The control plane of a Kubernetes cluster can become unstable when an application deployed on the cluster triggers unintended or uncontrolled resource creation. As compute and memory resources become exhausted, the cluster's performance and availability are severely impacted.

To maintain the availability of control planes, Kubernetes Engine can protect clusters you've created from such resource 'leakage' using a validating admission webhook named oke-resource-leak-protection.cluster.com. A validating admission webhook is an HTTP callback that receives an admission request from kube-apiserver and sends a response of whether or not kube-apiserver should accept that request.

The oke-resource-leak-protection.cluster.com webhook maintains a count of certain types of Kubernetes objects in the cluster. When the webhook receives an admission request for the creation of a new object of a given type, the webhook determines if creating the object would breach an internal limit for objects of that type.
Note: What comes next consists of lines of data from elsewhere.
[LDA] Ag2Cu2Al in I4mm, neutral antisite aluminum on the copper sublattice (AlCu) (13-fold site), 25 atoms per supercell: density of states within about 0.4 eV of the Fermi level = 0.259 states/eV per atom
[PBE] KAgCu6O4 in R-3m: hole mass (harmonic mean over directions) = 0.897 m_e
[LDA] graphite (carbon) in P63/mmc, free-standing 2D crystal, 3 ML (remark: doubtful): work function = 4.52 eV; vs experiment: C (graphene, P63/mmc): work function 4.5 eV (monolayer, UPS)
[HSE06+D3(BJ)] W3S4Se2 in Cm: theoretical smallest direct gap = 2.264 eV
[r2SCAN] (11-20) wurtzite magnesium oxide surface in P63mc, slab thickness = 8.3 Å: mean distance to the nearest neighbour = 1.929 Å, distance between the film's outermost nuclei = 6.516 Å, shortest distance between two atoms = 1.896 Å
[LDA] Cd6SeSTe4 in Cm (remark: doubtful: the gap is so narrow that the bands may be crossed or inverted): theoretical band gap = 0.09 eV
[PBEsol] calcium chromite spinel: electron effective mass = 1.01 electron masses
[PBE] CdHfO3 in Cm: formation energy = -2.47 eV per atom
[PBEsol] Si2CGe in P3m1, tin-for-germanium substitution (SnGe), substituted fraction x = 1/9: density of states within about 0.4 eV of the Fermi level = 0.277 states/eV per atom
[PBE] (010) ordered Hf0.5Ti0.5O2 surface in P21/m, slab thickness = 7.3 Å: mean distance to the nearest neighbour = 1.882 Å, distance between the film's outermost nuclei = 6.358 Å, shortest distance between two atoms = 1.803 Å
[MACE-MPA-0 (machine-learned potential)] InAlS3 in R32: bulk modulus = 83 GPa
[PBE] YInGa4Al2N8 in Pm: electron effective mass = 0.19 electron masses
[revPBE] iron (Fe) in Fm-3m, (110) face, slab thickness = 6.0 Å (remark: doubtful): density of states within about 0.2 eV of the Fermi level = 1.909 states/eV per atom
[PET-OMat-S+D3(BJ) (machine-learned potential)] ordered Bi2S1.5Te1.5 in P1, neutral sulfur vacancy (VS) (site 2 of 3), 30 atoms per supercell, pure elements as reference: formation energy = 2.37 eV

By default, Kubernetes Engine creates the oke-resource-leak-protection.cluster.com webhook in clusters that have ten or fewer worker nodes. The webhook:

  • rejects requests to create additional pods, if the total number of pods in the cluster would exceed 10,000
  • rejects requests to create additional secrets, if the total number of secrets in the cluster would exceed 2,000

When the oke-resource-leak-protection.cluster.com webhook rejects requests to create objects, it issues an error message explaining why the creation request has been rejected, similar to the following:

Error from server: error when creating "nginx-pod.yaml": admission webhook "oke-resource-leak-protection.cluster.com" denied the request: OKE resource leak protection was engaged. Cluster has 10000 pods and the limit is 10000. See documentation for details.

The error message informs you of a potential resource leak. If you see this message, we recommend you take appropriate action before availability of the cluster's control plane is impacted. For example:

  • If the additional object creation requests are not what you intended, examine application code to identify and address the cause of resource leakage.
  • If the additional object creation requests are what you intended, disable the default resource leak detection and the validating admission webhook (see Disabling default resource leak detection).

As alternatives to (or in addition to) using the oke-resource-leak-protection.cluster.com webhook to control object creation, you can also protect clusters from resource leaks by:

Disabling default resource leak detection

To disable resource leak detection and the Kubernetes Engine default validating admission webhook:

  1. Change the value of the Managed annotation in the oke-resource-leak-protection ConfigMap to specify that you don't want the default validating admission webhook to limit the number of objects in the cluster, by entering:

    kubectl -n kube-system  annotate --overwrite configmap oke-resource-leak-protection Managed='false' 
  2. Remove the default validating admission webhook by entering:

    kubectl delete validatingwebhookconfiguration oke-resource-leak-protection.oke.com

Re-enabling resource leak detection

To re-enable resource leak detection and the validating admission webhook, having previously disabled them:

  1. Change the value of the Managed annotation in the oke-resource-leak-protection ConfigMap to specify that you want the default validating admission webhook to resume limiting the number of objects in the cluster, by entering:

    kubectl -n kube-system  annotate --overwrite configmap oke-resource-leak-protection Managed='true'

    If the oke-resource-leak-protection.oke.com webhook doesn't already exist, it is created.